But you’ll also hear something else: Somebody saying screw the Great American Songbook. Screw the kitteny images long associated with chanteuse records. Screw people who think talented jazz pianists like Krall are debasing their gift by singing at all. And, most of all, screw anyone who tells her how to use her sexuality.
Real freedom, things like Glad Rag Doll make clear, only follows for those who can make their own choices. That’s what fights for justice, large and small, have always been about. The fruits of those pitched battles can be found in moments like this: Krall has fashioned an album of gutsy choices, right down to the cover-girl getup in the style of the Ziegfeld Follies photographs taken by Alfred Cheney Johnston nearly 100 years ago.
That was completely rock ‘n’ roll, back then. Anything but conventional. And, really, it’s still news.
From a certain perspective, maybe none of this makes much sense.
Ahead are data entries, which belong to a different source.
Simulation summary

At the r²SCAN+rVV10 level, an Al atom (in AlClHO; bonded to O and Cl, and to 2 O of the surface) of the adsorbed product of the step O-AlCl2* + H2O → O-AlCl(OH)* + HCl (earlier: AlCl3 monomer binds at O-H and loses Cl as HCl) on a-InGaZnO₄ (6.9 OH/nm²) (surface coverage 0.86 nm⁻²) (remark: one small patch, and a learned potential made the glass; the surface is metastable, as it has a lower form; the product may have lower forms) shows an interatomic distance between bonded Al and O atoms of 1.79 Å, an interatomic distance between bonded Al and Cl atoms of 2.11 Å, a minimum Al–O bond distance to the substrate of 1.73 Å, a maximum bond length r_max(Al–O_surf) of 1.80 Å and a perpendicular height above the outermost heavy atom of the adsorbate-free substrate of 0.6 Å.
According to r²SCAN+rVV10, an Al atom (in C4H9AlO; bonded to O and C, and to 2 O of the surface) of the adsorbed product of the step O-AlMe(OiPr)* + H → O-Al(OiPr)(CH2)* + H2 (earlier: AlMe2(OiPr) monomer binds at O-H and loses Me as CH4) on (101) surface of α-cristobalite SiO₂ with a single-silanol density of 4.9 nm⁻² (surface coverage 0.61 nm⁻²) (remark: the product may have lower forms) has an interatomic distance between bonded Al and O atoms of 1.73 Å, an interatomic distance between bonded Al and C atoms of 1.93 Å, a minimum Al–O bond distance to the substrate of 1.72 Å, a maximum bond length r_max(Al–O_surf) of 1.98 Å and a perpendicular height above the outermost heavy atom of the adsorbate-free substrate of 0.9 Å.
According to r²SCAN+rVV10, a surface Al atom (bonded to 3 O and H; 0.3 Å above the adsorbate-free surface's top heavy atom) beside intact adsorbed SiHMe3 on clean α-Al₂O₃(0001) slab (surface coverage 0.73 nm⁻²) (remark: at best metastable, as a reacted form is lower) has an interatomic distance between bonded Al and O atoms of 1.71 Å and an interatomic distance between bonded Al and H atoms of 1.79 Å.
According to r²SCAN+rVV10, an Al atom (in C5H13AlO; bonded to O and 2 C, and to Ge of the surface) of reacted AlMe2(OiPr) (inserted into a surface Ge-Si bond) on Si0.5Ge0.5(100)-(2×1), with one H on each dimer atom (coverage 0.82 per nm²) (remark: one random arrangement of the alloy; other products may be lower) has an interatomic distance between bonded Al and O atoms of 1.92 Å, an interatomic distance between bonded Al and C atoms of 1.97 Å, a d(Al–Ge_surf) of 2.52 Å and a perpendicular height above the outermost heavy atom of the adsorbate-free substrate of 2.2 Å.
At the r²SCAN+rVV10 level, an Al atom (bonded to O and 2 C, and to 2 Mo of the surface) of intact adsorbed AlMe2(OiPr) on adsorbate-free Mo (110) facet (surface coverage 0.89 nm⁻²) (remark: at best metastable, as a reacted form is lower) shows an interatomic distance between bonded Al and O atoms of 1.89 Å, a minimum Al–C bond length of 1.97 Å, a longest Al–C bond length of 2.08 Å, a minimum Al–Mo bond distance to the substrate of 2.66 Å, a maximum bond length r_max(Al–Mo_surf) of 2.84 Å and a perpendicular height above the outermost heavy atom of the adsorbate-free substrate of 2.3 Å.
According to r²SCAN+rVV10, an Al atom (in C5H13AlO; bonded to O and 2 C, and to Si of the surface) of reacted AlMe2(OiPr) (inserted into a surface Si-Si bond) on hydrogen-passivated Si(100)-2×1 surface with a single H on every dimer atom (surface coverage 0.85 nm⁻²) (remark: other products may be lower) has an interatomic distance between bonded Al and O atoms of 1.92 Å, an interatomic distance between bonded Al and C atoms of 1.97 Å, a d(Al–Si_surf) of 2.50 Å and a perpendicular height above the outermost heavy atom of the adsorbate-free substrate of 2.2 Å.
At the HSE06 at r²SCAN's lattice level, an aluminum–aluminum defect pair (Al(Si)–Al(Si)) in sinoite (Si₂N₂O) (q = -1, point group C1) shows an Al–O bond length at the defect of 1.697 Å.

La6N4SeS (C2/m) by HSE06 -> formation energy -1.7 eV/atom
BaLiSn (P63/mmc) by PBEsol (remark: without LO-TO splitting) -> highest zone-center phonon frequency 290 cm-1
RbOsF6 (R-3m), with the lattice vectors of CsOsF6 by SevenNet-l3i5 (machine-learned potential) (remark: without LO-TO splitting) -> highest zone-center phonon frequency 637 cm-1
Sn3Pb5O12 (P1), +0.5% biaxial strain in the (001) plane by DD-r2SCANH+SOC -> computed smallest direct gap 2.091 eV
Hf2Zr2CN3 (P3m1) by HISS -> volume 12 Å³/atom
MgZrIrIn (F-43m) by HSEsol -> computed smallest direct gap 1.814 eV
HgTl2ClF (I-4m2) by r2SCAN -> computed band gap 2.2 eV
Ba2AuTlO4 (P4/mmm) by MACE-MPA-0 (machine-learned potential) -> volume 20 Å³/atom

{"compound": "InGaZnO4 (amorphous)", "system": "In atom (with a share of the trapped electrons; neighbours O at 2.13, 2.13, 2.15 and 2.34 Å; nearest metal In at 2.92 Å; 5.3 Å from the defect) at interstitial H (charge -1; as a hydroxyl; nearest metals Zn at 2.4 Å, Ga at 2.6 Å, In at 2.6 Å, In at 2.9 Å and Zn at 3.2 Å)", "method": "r2SCAN meta-GGA", "remark": "a learned potential made the glass; it may ionize in a larger cell; metals trap two of the electrons, and in HSE06 such forms are almost never as stable as charge +1; includes a lasting rearrangement of the glass", "gain of s electrons in the atom's sphere (relative to the same atom without the defect)": 0.07}
{"compound": "fifth intermediate in the aqueous cleavage of the Si-N bond of Si(NHSiH3)2F-NHSiH3 (a cluster model of silicon nitride) by water (helped by NH4⁺)", "system": "3 further explicit waters, etchant at 1 mol/L, associative path; at this point: adduct", "method": "ωB97M-V/SMD//B3LYP-D4", "Si-N Wiberg bond order (bond to the leaving group)": 0.44, "intrinsic atomic orbital charge on the central Si [e]": 1.78, "intrinsic atomic orbital charge on the leaving N [e]": -0.94, "Si-O Wiberg bond order (new bond)": 0.67}
{"compound": "IrCl3 + B → IrCl2 + BCl reaction with all species adsorbed on Ir(111)", "method": "harmonic transition-state theory on RPBE//rev-vdW-DF2", "log10 of the forward rate constant in s⁻¹ (200 °C, per site at unit coverages)": 4.9, "log10 of the forward rate constant in s⁻¹ (300 °C, per site at unit coverages)": 6.3, "log10 of the forward rate constant in s⁻¹ (400 °C, per site at unit coverages)": 7.3}
{"compound": "tungsten carbide (WC)", "space_group": "P-6m2, No. 187", "system": "Ni_{C}, element-rich limits at μi = μi(pure element) or where a vacancy formation energy reaches zero, other compounds neglected", "method": "PBEsol on r2SCAN geometries", "remark": "not checked against measurements", "solution energy (W-rich, Ni from bulk Ni) [eV]": 5.01, "solution energy (C-rich, Ni from bulk Ni) [eV]": 5.50}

Computed values

[DFT (LDA)] MnFeNb2 (space group Fm-3m): density of electronic states g(E) within roughly 0.2 eV on either side of the Fermi level = 0.908 states/eV per atom, average electron speed at the Fermi level = 3.114 10⁵ m/s, DOS spin polarization near EF = 45.78 %, highest spin magnetic moment among all atomic sites = 0.698 μ_B
[r2SCAN+SOC] Al2ZnNiIr2Ta3 (space group Amm2): density of electronic states g(E) within roughly 0.2 eV on either side of the Fermi level = 0.292 states/eV per atom
[DFT-r2SCAN] SnGe6Si (space group R3m): density of electronic states g(E) within roughly 0.2 eV on either side of the Fermi level = 0.015 states/eV per atom
[DFT-PBEsol] InSn2Au (space group P4/mmm): density of electronic states g(E) within roughly 0.2 eV on either side of the Fermi level = 0.393 states/eV per atom, Voigt–Reuss–Hill shear modulus = 7.26 GPa, Hill Young's modulus EH = 21.05 GPa, elastic tensor component C11 = 74.49 GPa, elastic tensor component C12 = 66.72 GPa, elastic tensor component C13 = 66.29 GPa
[DFT-HSE06] Hg4PbS3Se2 (space group C2/m): density of electronic states g(E) within roughly 0.2 eV on either side of the Fermi level = 0.053 states/eV per atom
[MS-PBEl] AgBPbO4 (space group I-4), constrained to the AgBGeO4 lattice: density of electronic states g(E) within roughly 0.2 eV on either side of the Fermi level = 0.241 states/eV per atom
[DFT-HSE06] Mo2RuAl (space group Immm): density of electronic states g(E) within roughly 0.2 eV on either side of the Fermi level = 0.379 states/eV per atom, average electron speed at the Fermi level = 5.740 10⁵ m/s
[DFT (LDA)] V2NSb (space group P63/mmc), constrained to the V2NAs lattice: density of electronic states g(E) within roughly 0.2 eV on either side of the Fermi level = 0.945 states/eV per atom
[SCAN+rVV10] WNbVC3 (space group I4mm), +1.5% [100] uniaxial strain, lateral dimensions fixed: density of electronic states g(E) within roughly 0.2 eV on either side of the Fermi level = 0.459 states/eV per atom
[MN12-L] CuNi2Ru (space group P-6m2), +1% biaxial strain parallel to (11-20), zero out-of-plane strain: density of electronic states g(E) within roughly 0.2 eV on either side of the Fermi level = 0.906 states/eV per atom, average electron speed at the Fermi level = 3.771 10⁵ m/s
[DFT-r2SCAN] Au3Sr (space group R-3m), constrained to the SrZn3 lattice: density of electronic states g(E) within roughly 0.2 eV on either side of the Fermi level = 0.223 states/eV per atom, average electron speed at the Fermi level = 8.151 10⁵ m/s, unscreened plasma energy averaged over polarisation directions = 4.433 eV, ab-plane unscreened plasma frequency = 5.067 eV, c-axis unscreened plasma energy = 2.754 eV, ρ0λ averaged over transport directions = 23.16 10⁻¹⁶ Ω m²
[r2SCAN+SOC] IrRuCaAs2 (space group I-4m2): density of electronic states g(E) within roughly 0.2 eV on either side of the Fermi level = 0.357 states/eV per atom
Calculated properties

Formula	Symmetry	Functional	Result
SrMg<sub>2</sub>InSn	I4mm	r²SCAN	colour CIELAB (L*) 79; colour CIELAB (a*) 1; colour CIELAB (b*) 8; colour CIELAB (C*) 8
MgZr2Co2	Immm	r²SCAN	nearest neighbours (Co–Co) 2.21 Å; nearest neighbours (Zr–Co) 2.63 Å; nearest neighbours (Mg–Co) 2.66 Å
CsBiCr<sub>2</sub>O<sub>8</sub>	C2/m	r²SCAN	electrons per atom (filled shells, Cs 5p) 6.0; band centre from the valence band top (filled shells, Cs 5p) -6.18 eV; electrons per atom (filled shells, Bi 6s) 1.7; band centre from the valence band top (filled shells, Bi 6s) -7.77 eV; electrons per atom (filled shells, Bi 6p) 1.1; band centre from the valence band top (filled shells, Bi 6p) -4.44 eV
PdNTe	P21/c	r2SCAN+rVV10	elastic constant (C11) 15.9 GPa; elastic constant (C12) 6.7 GPa; elastic constant (C13) 8.0 GPa; elastic constant (C22) 73.3 GPa; elastic constant (C23) 51.0 GPa; elastic constant (C33) 50.4 GPa
Ca<sub>2</sub>YRuO<sub>6</sub>	P2<sub>1</sub>/c	r²SCAN	mean Bader charge (Ca) 1.60 e; mean Bader charge (Y) 2.19 e; mean Bader charge (Ru) 2.16 e; mean Bader charge (O) -1.26 e
Zr<sub>6</sub>Co<sub>2</sub>Pd	Immm	r²SCAN	nearest neighbours (Zr–Co) 2.51 Å; nearest neighbours (Zr–Pd) 2.78 Å
Th<sub>3</sub>CmO<sub>8</sub>	R-3m	r²SCAN	volume 14.3 Å³ per atom
Cs<sub>2</sub>OsP<sub>2</sub>	Ibam	r2SCAN+rVV10	absorption of a small sphere in water (400 to 700 nm) 7.1 μm²/μm³; absorption of a small sphere in water (700 to 1350 nm) 7.6 μm²/μm³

First-principles data

DFT-PBEsol predicts that β-Lu<sub>2</sub>Si<sub>2</sub>O<sub>7</sub> (remark: without LO-TO splitting) has a highest-frequency Γ mode without LO–TO splitting of 1080 cm⁻¹.
DFT-r2SCAN predicts that Si4C3Ge (I-42m) (at 7.5 GPa) (remark: without LO-TO splitting) has a highest-frequency Γ mode without LO–TO splitting of 783 cm⁻¹.
DFT-PBEsol gives trigonal Rb<sub>2</sub>LaScS<sub>4</sub> (P-3m1, No. 164) (remark: without LO-TO splitting) a highest-frequency Γ mode without LO–TO splitting of 308 cm⁻¹.
PET-OMat-S (machine-learned potential) predicts that Heusler TiCu<sub>2</sub>Al (uniaxial [110] strain of +3%) (remark: without LO-TO splitting) has a highest-frequency Γ mode without LO–TO splitting of 293 cm⁻¹.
r2SCAN meta-GGA gives an O atom (bonded to 1 In, 2 Ga and 1 Zn; 3.10 Å from the defect) at interstitial H (charge -1; as a hydroxyl; nearest metals Zn at 2.2 Å, Ga at 2.4 Å, Ga at 2.6 Å, In at 2.7 Å and Ga at 3.1 Å) in non-crystalline InGaZnO4 (remark: not checked against measurements; a learned potential made the glass; the structure isn't a minimum in HSE06; metals trap two of the electrons, and in HSE06 such forms are almost never as stable as charge +1; includes a lasting rearrangement of the glass; without the cell's charged background, about 0.2 eV higher per unit of positive charge; with the core hole its sign may differ) an initial-state O 1s core-level binding energy shift relative to the O average in the defect-free film of 0.33 eV and a change in the atom's initial-state O 1s binding energy on introducing the defect of -0.03 eV.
Simulation summary

At the hybrid DFT (HSE06) level, a (001) slab of C8H6Br2CdN4 (Cmcm) (Br termination above CdC8N4H6, from the bulk band edges) shows an ionization potential (IP) of 7.8 eV.
According to hybrid DFT (HSE06), the (110) surface of SrAlNbO5 (C2/c) (ending in Sr over O, from the bulk band edges) has an ionization potential (IP) of 5.0 eV.
According to DFT (r2SCAN), a (11-1) slab of Cu2ZnSiSe3S (Cm) (half a layer of Zn termination above S, from the bulk band edges) has an ionization potential (IP) of 5.2 eV.
According to hybrid DFT (HSE06), a (11-1) slab of Cs2K4Fe2O5 (C2/m) (Cs termination above K, from the bulk band edges) has an ionization potential (IP) of 2.2 eV.
According to DFT (r2SCAN), a (010) slab of Li5TaO5 (C2/m) (Li5TaO5 termination above Li5TaO5, from the bulk band edges) has an ionization potential (IP) of 5.8 eV.
According to hybrid DFT (HSE06), a (010) slab of CsDyZnSe3 (Cmcm) (Cs termination above 2 Se, from the bulk band edges) (remark: 4f levels left out) has an ionization potential (IP) of 3.6 eV.
At the hybrid DFT (HSE06) level, the (121) surface of Cu2(OH)3Cl (P21/m) (ending in 3 O over H3Cl, from the bulk band edges) shows an ionization potential (IP) of 7.1 eV.
According to hybrid DFT (HSE06), the (100) surface of Ag3FeF8 (P1) (ending in Ag over F, from the bulk band edges) has an ionization potential (IP) of 8.2 eV.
Simulation summary

Tl(0001) bonded to WC-terminated W2C(110) / r²SCAN+rVV10 / interfacial cleavage energy: 1.67 J/m2 / work of adhesion (limited to the metal's work of cohesion): 0.938 J/m2 / wetting angle θ: 0 degrees / metal–substrate distance: 1.98 Å
Au(110)/Sr2Si(010), lattice match 2 / r²SCAN+rVV10 (remark: this method failed a lab check: work of separation) / work of separation (WoS): 2.53 J/m2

What in the world is Krall doing interpreting prewar songs (isn’t she married to a pretty good modern-day songwriter?), or singing (isn’t she a real musician?), or wearing (for goodness sakes!) that outfit?
But another, more nuanced take might be that this as the natural outgrowth of what every rebel from Satchmo to Susan B. Anthony was all about in the first place: Doing what you want, how you want, when you want.
And looking damn fine while you do it.